Buying cryptocurrency for the entire deposit is also a sign of greed. When the price drops, such a trader faces big losses, with no way to reduce the average entry price at lower values. Another example is FOMO — Missed Opportunity Syndrome. The price of the asset has already increased, some traders decide to make a purchase, because they think the growth will continue. As a result he might lose a lot of money.
The mistake is the desire to earn a lot of money quickly but this does not happen. Fear and greed are destructive emotions, especially for a trader.
Solution: rational approach.
Greed arises from lack of experience and fear of not being on time. Forbid yourself to make any decisions based on emotions and haste. It is important to understand that opportunities are constantly appearing and disappearing in the market. Before entering a trade, analyze the token, study price predictions, smart contracts and justify the reasons for entering. Don’t forget to learn every small thing about chosen coin. If we continue our example with TFUEL, then you even need to research what is the difference between THETA and TFUEL.

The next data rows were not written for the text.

Relaxed structures: BaPt2P

Biaxial strain was applied to BaPt2P in the (110) plane. Positive strain is tensile. Indices refer to the conventional cell of the ordered crystal (I41/amd). The atoms and the rest of the lattice relaxed, so that the only stress is the imposed one.

BaPt2P (I41/amd), relaxed in PBEsol (our DFT code):
{"group": "I4_1/amd", "origin": 2, "cell": {"a": 5.212, "c": 15.123}, "sites": [["Ba", "4b", 0, 0.25, 0.375], ["P", "4a", 0, 0.25, 0.875], ["Pt", "8c", 0, 0, 0]]}

BaPt2P (I41/amd), relaxed in HSE06 (our DFT code):
{"group": "I4_1/amd", "origin": 2, "cell": {"a": 5.256, "c": 15.166}, "sites": [["Ba", "4b", 0, 0.25, 0.375], ["P", "4a", 0, 0.25, 0.875], ["Pt", "8c", 0, 0, 0]]}

BaPt2P (I41/amd), relaxed in LDA (SIESTA):
{"group": "I4_1/amd", "origin": 2, "cell": {"a": 5.156, "c": 15.174}, "sites": [["Ba", "4b", 0, 0.25, 0.375], ["P", "4a", 0, 0.25, 0.875], ["Pt", "8c", 0, 0, 0]]}

BaPt2P (I41/amd), +1.5% biaxial strain in the (110) plane, relaxed in r2SCAN (our DFT code):
{"group": "Fddd", "origin": 2, "cell": {"a": 7.261, "b": 7.535, "c": 15.419}, "sites": [["Ba", "8b", 0.125, 0.125, 0.625], ["P", "8a", 0.125, 0.125, 0.125], ["Pt", "16c", 0, 0, 0]]}

BaPt2P (I41/amd), +1.5% biaxial strain in the (110) plane, relaxed in PBEsol (our DFT code):
{"group": "Fddd", "origin": 2, "cell": {"a": 7.204, "b": 7.481, "c": 15.35}, "sites": [["Ba", "8b", 0.125, 0.125, 0.625], ["P", "8a", 0.125, 0.125, 0.125], ["Pt", "16c", 0, 0, 0]]}

BaPt2P (I41/amd), +1.5% biaxial strain in the (110) plane, relaxed in HSE06 (our DFT code):
{"group": "Fddd", "origin": 2, "cell": {"a": 7.266, "b": 7.544, "c": 15.393}, "sites": [["Ba", "8b", 0.125, 0.125, 0.625], ["P", "8a", 0.125, 0.125, 0.125], ["Pt", "16c", 0, 0, 0]]}

BaPt2P (I41/amd), +1.5% biaxial strain in the (110) plane, relaxed in LDA (SIESTA):
{"group": "Fddd", "origin": 2, "cell": {"a": 7.135, "b": 7.4, "c": 15.402}, "sites": [["Ba", "8b", 0.125, 0.125, 0.625], ["P", "8a", 0.125, 0.125, 0.125], ["Pt", "16c", 0, 0, 0]]}

BaPt2P (I41/amd), +3% biaxial strain in the (110) plane, relaxed in r2SCAN (our DFT code):
{"group": "Fddd", "origin": 2, "cell": {"a": 7.115, "b": 7.647, "c": 15.647}, "sites": [["Ba", "8b", 0.125, 0.125, 0.625], ["P", "8a", 0.125, 0.125, 0.125], ["Pt", "16c", 0, 0, 0]]}

BaPt2P (I41/amd), +3% biaxial strain in the (110) plane, relaxed in PBEsol (our DFT code):
{"group": "Fddd", "origin": 2, "cell": {"a": 7.054, "b": 7.592, "c": 15.576}, "sites": [["Ba", "8b", 0.125, 0.125, 0.625], ["P", "8a", 0.125, 0.125, 0.125], ["Pt", "16c", 0, 0, 0]]}

BaPt2P (I41/amd), +3% biaxial strain in the (110) plane, relaxed in HSE06 (our DFT code):
{"group": "Fddd", "origin": 2, "cell": {"a": 7.117, "b": 7.656, "c": 15.621}, "sites": [["Ba", "8b", 0.125, 0.125, 0.625], ["P", "8a", 0.125, 0.125, 0.125], ["Pt", "16c", 0, 0, 0]]}

BaPt2P (I41/amd), +3% biaxial strain in the (110) plane, relaxed in LDA (SIESTA):
{"group": "Fddd", "origin": 2, "cell": {"a": 6.993, "b": 7.51, "c": 15.629}, "sites": [["Ba", "8b", 0.125, 0.125, 0.625], ["P", "8a", 0.125, 0.125, 0.125], ["Pt", "16c", 0, 0, 0]]}

BaPt2P (I41/amd), +4.5% biaxial strain in the (110) plane, relaxed in r2SCAN (our DFT code):
{"group": "Fddd", "origin": 2, "cell": {"a": 6.985, "b": 7.758, "c": 15.875}, "sites": [["Ba", "8b", 0.125, 0.125, 0.625], ["P", "8a", 0.125, 0.125, 0.125], ["Pt", "16c", 0, 0, 0]]}

BaPt2P (I41/amd), +4.5% biaxial strain in the (110) plane, relaxed in PBEsol (our DFT code):
{"group": "Fddd", "origin": 2, "cell": {"a": 6.92, "b": 7.702, "c": 15.803}, "sites": [["Ba", "8b", 0.125, 0.125, 0.625], ["P", "8a", 0.125, 0.125, 0.125], ["Pt", "16c", 0, 0, 0]]}

BaPt2P (I41/amd), +4.5% biaxial strain in the (110) plane, relaxed in HSE06 (our DFT code):
{"group": "Fddd", "origin": 2, "cell": {"a": 6.985, "b": 7.767, "c": 15.848}, "sites": [["Ba", "8b", 0.125, 0.125, 0.625], ["P", "8a", 0.125, 0.125, 0.125], ["Pt", "16c", 0, 0, 0]]}

BaPt2P (I41/amd), +4.5% biaxial strain in the (110) plane, relaxed in LDA (SIESTA):
{"group": "Fddd", "origin": 2, "cell": {"a": 6.867, "b": 7.619, "c": 15.857}, "sites": [["Ba", "8b", 0.125, 0.125, 0.625], ["P", "8a", 0.125, 0.125, 0.125], ["Pt", "16c", 0, 0, 0]]}

BaPt2P (I41/amd), +4.5% biaxial strain in the (110) plane, other dimensions held, relaxed in r2SCAN (our DFT code):
{"group": "Fddd", "origin": 2, "cell": {"a": 7.424, "b": 7.758, "c": 15.875}, "sites": [["Ba", "8b", 0.125, 0.125, 0.625], ["P", "8a", 0.125, 0.125, 0.125], ["Pt", "16c", 0, 0, 0]]}

BaPt2P (I41/amd), +4.5% biaxial strain in the (110) plane, other dimensions held, relaxed in PBEsol (our DFT code):
{"group": "Fddd", "origin": 2, "cell": {"a": 7.371, "b": 7.702, "c": 15.803}, "sites": [["Ba", "8b", 0.125, 0.125, 0.625], ["P", "8a", 0.125, 0.125, 0.125], ["Pt", "16c", 0, 0, 0]]}

BaPt2P (I41/amd), +4.5% biaxial strain in the (110) plane, other dimensions held, relaxed in HSE06 (our DFT code):
{"group": "Fddd", "origin": 2, "cell": {"a": 7.433, "b": 7.767, "c": 15.848}, "sites": [["Ba", "8b", 0.125, 0.125, 0.625], ["P", "8a", 0.125, 0.125, 0.125], ["Pt", "16c", 0, 0, 0]]}

BaPt2P (I41/amd), +4.5% biaxial strain in the (110) plane, other dimensions held, relaxed in LDA (SIESTA):
{"group": "Fddd", "origin": 2, "cell": {"a": 7.291, "b": 7.619, "c": 15.857}, "sites": [["Ba", "8b", 0.125, 0.125, 0.625], ["P", "8a", 0.125, 0.125, 0.125], ["Pt", "16c", 0, 0, 0]]}
Relaxed point defects in TiFeGe2 (Pbam)

Each is one defect in a periodic cell, named by the atoms that it adds and removes. Nearby atoms may have rearranged, and its site needn't be the most stable one. Unless it was free, the lattice is the bulk crystal's, which may come from another functional.

Cd in place of one Ti atom (CdFe24Ge48Ti23), relaxed in r2SCAN:
96
Lattice="8.9863 0 7.8423 0 -9.8085 -7.8423 17.9727 -19.6171 -15.6846" pbc="T T T"
Fe 17.225 -27.019 -21.594
Ge 17.635 -25.718 -19.607
Ti 23.979 -28.983 -17.616
Fe 21.73 -26.934 -17.618
Ti 19.497 -24.957 -17.575
Ti 16.45 -24.074 -17.574
Fe 14.227 -22.097 -17.619
Ge 25.644 -28.504 -15.684
Ti 23.976 -26.315 -15.684
Ge 21.23 -25.473 -15.684
Ge 18.327 -23.345 -15.684
Ti 16.461 -21.405 -15.684
Ge 13.837 -20.784 -15.684
Fe 22.47 -24.517 -13.77
Fe 17.968 -19.626 -13.765
Ti 14.993 -19.174 -13.752
Fe 18.708 -22.049 -13.728
Fe 8.241 -17.198 -13.75
Ge 10.53 -17.812 -13.06
Ge 20.926 -22.714 -13.025
Ge 16.431 -21.428 -13.02
Ge 15.019 -16.508 -13.028
Ge 23.701 -23.629 -11.767
Ge 22.789 -20.814 -11.766
Ge 19.209 -20.504 -11.763
Ge 16.758 -18.732 -11.766
Ge 13.152 -18.422 -11.767
Ge 8.648 -15.909 -11.76
Ge 12.253 -15.585 -11.768
Ge 20.93 -22.714 -10.497
Ge 25.416 -21.428 -10.505
Ge 19.516 -17.812 -10.465
Ge 15.031 -16.507 -10.503
Fe 17.971 -19.62 -9.763
Ti 15.018 -19.176 -9.757
Fe 17.226 -17.198 -9.775
Fe 12.748 -17.123 -9.786
Fe 13.498 -14.706 -9.78
Fe 5.231 -12.288 -9.775
Fe 9.732 -12.23 -9.772
Ti 20.941 -20.061 -9.723
Ti 10.527 -15.146 -9.729
Ti 7.46 -14.259 -9.737
Ge 16.737 -18.673 -7.841
Ge 22.119 -18.441 -7.841
Ti 19.49 -17.824 -7.841
Ti 15.009 -16.489 -7.841
Ge 17.629 -15.885 -7.841
Ge 12.318 -15.592 -7.841
Ge 14.711 -13.76 -7.841
Ge 9.346 -13.541 -7.842
Ti 11.961 -12.892 -7.841
Ti 7.472 -11.599 -7.841
Ge 4.84 -10.983 -7.841
Ge 10.214 -10.749 -7.842
Ti 16.45 -14.265 -5.95
Ti 11.955 -10.252 -5.96
Fe 21.731 -17.125 -5.907
Ti 19.497 -15.149 -5.949
Fe 13.498 -14.706 -5.902
Fe 14.228 -12.288 -5.906
Fe 9.732 -12.23 -5.911
Fe 8.985 -9.811 -5.92
Ti 6.032 -9.368 -5.926
Ge 11.944 -12.905 -5.186
Ge 7.448 -11.615 -5.189
Ge 6.045 -6.699 -5.18
Ge 1.542 -7.999 -5.105
Ge 14.714 -13.82 -3.916
Ge 18.312 -13.528 -3.908
Ge 13.803 -11.005 -3.917
Ge 10.222 -10.696 -3.92
Ge 7.771 -8.923 -3.916
Ge 4.165 -8.614 -3.915
Ge 3.266 -5.777 -3.914
Ge 11.939 -12.905 -2.657
Ge 16.433 -11.614 -2.651
Ge 10.527 -7.999 -2.736
Ge 6.032 -6.7 -2.655
Ti 11.961 -10.256 -1.882
Fe 8.981 -9.818 -1.918
Fe 8.238 -7.402 -1.931
Fe 4.496 -4.9 -1.913
Ge 13.227 -8.617 0.001
Cd 10.509 -8.033 0.001
Ge 8.571 -6.041 0
Ge 5.73 -3.953 0.001
Ti 2.995 -3.138 0.001
Ge 1.219 -1.039 0.001
Fe 12.749 -7.314 1.946
Ti 10.527 -5.337 1.888
Ti 7.46 -4.45 1.896
Fe 5.232 -2.479 1.935
Ti 2.974 -0.448 1.883
Ge 9.326 -3.72 3.91
Fe 9.721 -2.432 5.888

Cd in place of one Fe atom (CdFe23Ge48Ti24, net moment 2.8 μB), relaxed in r2SCAN:
96
Lattice="8.9863 0 7.8423 0 -9.8085 -7.8423 17.9727 -19.6171 -15.6846" pbc="T T T"
Ge 17.643 -25.677 -19.593
Ti 23.965 -28.985 -17.614
Fe 21.714 -26.94 -17.623
Ti 19.503 -24.969 -17.588
Ti 16.45 -24.066 -17.571
Fe 14.222 -22.102 -17.621
Ge 25.648 -28.392 -15.742
Ti 23.966 -26.279 -15.689
Ge 21.228 -25.478 -15.688
Ge 18.327 -23.354 -15.699
Ti 16.449 -21.408 -15.693
Ge 13.835 -20.786 -15.684
Fe 22.468 -24.519 -13.772
Ti 11.951 -20.055 -13.798
Ti 14.988 -19.16 -13.789
Fe 8.243 -17.211 -13.751
Fe 26.182 -26.915 -13.742
Fe 18.756 -22.123 -13.744
Cd 17.973 -19.616 -13.702
Ge 20.948 -22.747 -13.026
Ge 16.384 -21.587 -13.006
Ge 10.53 -17.819 -13.03
Ge 15.002 -16.483 -13.026
Ge 23.699 -23.637 -11.76
Ge 22.816 -20.807 -11.765
Ge 13.136 -18.424 -11.766
Ge 8.664 -15.925 -11.774
Ge 12.251 -15.595 -11.76
Ge 19.383 -20.682 -11.664
Ge 16.568 -18.549 -11.665
Ge 20.937 -22.734 -10.48
Ge 25.421 -21.417 -10.495
Ge 19.508 -17.845 -10.522
Ge 15.013 -16.499 -10.48
Fe 17.975 -19.616 -9.805
Fe 17.24 -17.178 -9.767
Fe 12.742 -17.131 -9.778
Fe 5.25 -12.291 -9.78
Fe 9.725 -12.246 -9.766
Ti 20.97 -20.055 -9.692
Ti 10.515 -15.167 -9.727
Fe 13.483 -14.712 -9.75
Ti 7.462 -14.263 -9.745
Ti 19.494 -17.828 -7.85
Ge 10.209 -10.748 -7.85
Ge 16.754 -18.675 -7.85
Ge 22.125 -18.431 -7.836
Ti 14.999 -16.51 -7.832
Ge 17.633 -15.893 -7.838
Ge 12.249 -15.656 -7.839
Ge 14.717 -13.767 -7.839
Ge 9.331 -13.53 -7.838
Ti 11.967 -12.913 -7.833
Ti 7.469 -11.596 -7.849
Ge 4.838 -10.992 -7.836
Ti 19.505 -15.183 -5.951
Ti 16.459 -14.312 -5.961
Ti 6.027 -9.368 -5.955
Fe 21.723 -17.129 -5.9
Fe 13.482 -14.711 -5.923
Fe 14.194 -12.301 -5.915
Fe 9.736 -12.212 -5.909
Fe 8.989 -9.807 -5.921
Ge 11.938 -12.899 -5.183
Ge 7.448 -11.604 -5.186
Ge 1.592 -7.834 -5.166
Ge 6.041 -6.715 -5.182
Ge 14.706 -13.844 -3.929
Ge 18.307 -13.553 -3.909
Ge 13.795 -11.011 -3.926
Ge 10.208 -10.681 -3.917
Ge 7.769 -8.934 -3.918
Ge 4.18 -8.605 -3.926
Ge 3.271 -5.771 -3.93
Ge 11.947 -12.91 -2.66
Ge 16.442 -11.579 -2.679
Ge 10.53 -8.007 -2.654
Ge 6.032 -6.705 -2.66
Fe 8.246 -7.371 -1.956
Ti 11.985 -10.248 -1.929
Fe 8.989 -9.807 -1.887
Fe 4.496 -4.903 -1.917
Ti 14.98 -9.369 -1.85
Ge 1.316 -1.029 -0.057
Ge 13.129 -8.636 0.001
Ti 10.517 -8.012 -0.009
Ge 8.636 -6.069 -0.013
Ge 5.736 -3.945 -0.003
Ti 2.996 -3.143 -0.004
Fe 12.77 -7.313 1.928
Ti 10.506 -5.301 1.88
Ti 7.459 -4.43 1.891
Fe 5.242 -2.485 1.942
Ti 2.987 -0.453 1.897
Ge 9.316 -3.689 3.91
Fe 9.733 -2.435 5.886

Cd in place of one Ge atom (CdFe24Ge47Ti24), relaxed in r2SCAN:
96
Lattice="8.9863 0 7.8423 0 -9.8085 -7.8423 17.9727 -19.6171 -15.6846" pbc="T T T"
Fe 17.229 -26.996 -21.583
Ge 17.638 -25.694 -19.606
Ti 23.999 -28.97 -17.603
Fe 21.717 -26.919 -17.631
Ti 19.495 -24.966 -17.569
Ti 16.444 -24.083 -17.563
Fe 14.242 -22.113 -17.636
Ge 25.698 -28.467 -15.658
Ti 23.978 -26.299 -15.683
Ge 21.229 -25.467 -15.683
Ti 16.467 -21.411 -15.681
Ge 13.86 -20.794 -15.717
Ge 18.317 -23.371 -15.638
Ti 12.025 -20.045 -13.961
Fe 22.464 -24.528 -13.764
Fe 17.968 -19.612 -13.751
Ti 14.997 -19.17 -13.775
Fe 18.711 -22.032 -13.727
Ge 10.527 -17.861 -13.056
Ge 20.928 -22.719 -13.02
Ge 16.42 -21.415 -13.024
Ge 15.016 -16.519 -13.025
Ge 23.707 -23.642 -11.763
Ge 22.822 -20.799 -11.763
Ge 19.207 -20.498 -11.763
Ge 16.736 -18.73 -11.763
Ge 13.099 -18.455 -11.763
Ge 8.669 -15.933 -11.763
Ge 12.262 -15.607 -11.763
Ge 20.928 -22.719 -10.507
Ge 25.455 -21.418 -10.497
Ge 19.512 -17.81 -10.503
Ge 15.016 -16.519 -10.502
Fe 17.968 -19.612 -9.776
Ti 14.997 -19.17 -9.752
Fe 17.229 -17.188 -9.787
Fe 12.739 -17.145 -9.771
Fe 13.478 -14.719 -9.763
Fe 5.229 -12.281 -9.773
Ti 20.953 -20.06 -9.738
Ti 10.513 -15.178 -9.749
Ti 7.449 -14.271 -9.737
Ge 16.712 -18.659 -7.869
Ge 22.139 -18.426 -7.875
Ti 19.49 -17.833 -7.864
Ge 9.331 -13.562 -7.889
Ti 11.958 -12.92 -7.868
Ge 10.209 -10.76 -7.872
Ti 14.992 -16.49 -7.844
Ge 17.621 -15.897 -7.842
Ge 12.242 -15.658 -7.844
Ge 14.708 -13.758 -7.842
Ti 7.481 -11.602 -7.846
Ge 4.873 -10.985 -7.81
Fe 9.708 -12.279 -5.976
Fe 8.943 -9.784 -6.001
Fe 17.222 -17.2 -5.915
Fe 21.725 -17.145 -5.914
Ti 19.5 -15.178 -5.935
Fe 13.471 -14.701 -5.921
Ti 16.436 -14.271 -5.948
Fe 14.215 -12.281 -5.911
Ti 6.026 -9.353 -5.924
Ge 11.918 -12.879 -5.213
Ge 7.482 -11.61 -5.187
Ge 1.539 -8.001 -5.181
Ge 6.032 -6.701 -5.184
Ge 14.702 -13.821 -3.921
Ge 18.285 -13.535 -3.921
Ge 13.739 -11.014 -3.921
Cd 10.323 -10.676 -3.921
Ge 7.782 -8.953 -3.921
Ge 4.151 -8.614 -3.921
Ge 3.254 -5.765 -3.921
Ge 16.42 -11.607 -2.66
Ge 6.032 -6.701 -2.659
Ge 11.918 -12.879 -2.63
Ge 10.527 -8.052 -2.629
Fe 18.711 -12.224 -1.957
Fe 8.236 -7.391 -1.928
Fe 4.484 -4.893 -1.922
Fe 0.722 -2.471 -1.866
Fe 8.943 -9.784 -1.841
Ti 12.025 -10.237 -1.724
Ge 13.152 -8.617 0.033
Ti 10.504 -8.024 0.022
Ge 8.635 -6.088 -0.001
Ge 5.721 -3.95 0
Ti 2.971 -3.112 0.026
Ge 1.222 -0.951 0.029
Fe 12.731 -7.302 1.947
Ti 10.508 -5.348 1.884
Ti 7.458 -4.465 1.879
Ti 2.98 -0.442 1.895
Fe 5.255 -2.496 1.951
Ge 9.327 -3.689 3.921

Mistake #3. No trading strategy
Uncertainty, nervousness, throwing from one thing to another are signs of a lack of a trading strategy or an indication that you have built it incorrectly. When you act according to a plan, you cannot have an unforeseen situation, and the risks are manageable. The plan must take into account both profit and possible losses.
A trading strategy should be flexible from the current market situation. For example, you are in a position and the price is going in your direction, everything is perfect, the goals are almost achieved, but suddenly information appears — the project whose coin you are trading has been hacked. In such a situation, you will have a very limited time to make a decision. Blindly following the plan in such a situation will lead to losses.
Solution: create a strategy.
You must have a well-thought-out trading strategy that takes into account all possible scenarios, and your actions must be brought to automatism. In the event of force majeure, it is necessary to make a decision quickly, depending on the circumstances on the market. As an alternative, there is an automatic crypto trading, but it’s tricky too.
Mistake #4. Lack of money management
What is money management? It is what should be included by default in your trading strategy. It involves splitting the deposit for different trading strategies, and deciding on the amount to enter the asset. Also, money management involves choosing places for trading and storage of assets. Professional traders do not recommend trading on only one exchange, use several.
Plus, many people make the mistake of spending whole deposit in one transaction — it will not be possible to equalize the entry price in the event of a decrease. For that you’ll need money management.
Solution: take care of money management.
Make money management an integral part of your trading strategy, otherwise it can turn into a big problem.
The main causes of losses are psychological factors, such as greed, suggestibility, fear and underestimation of the market. It’s not scary to make mistakes, it’s scary to turn mistakes into part of your trading system.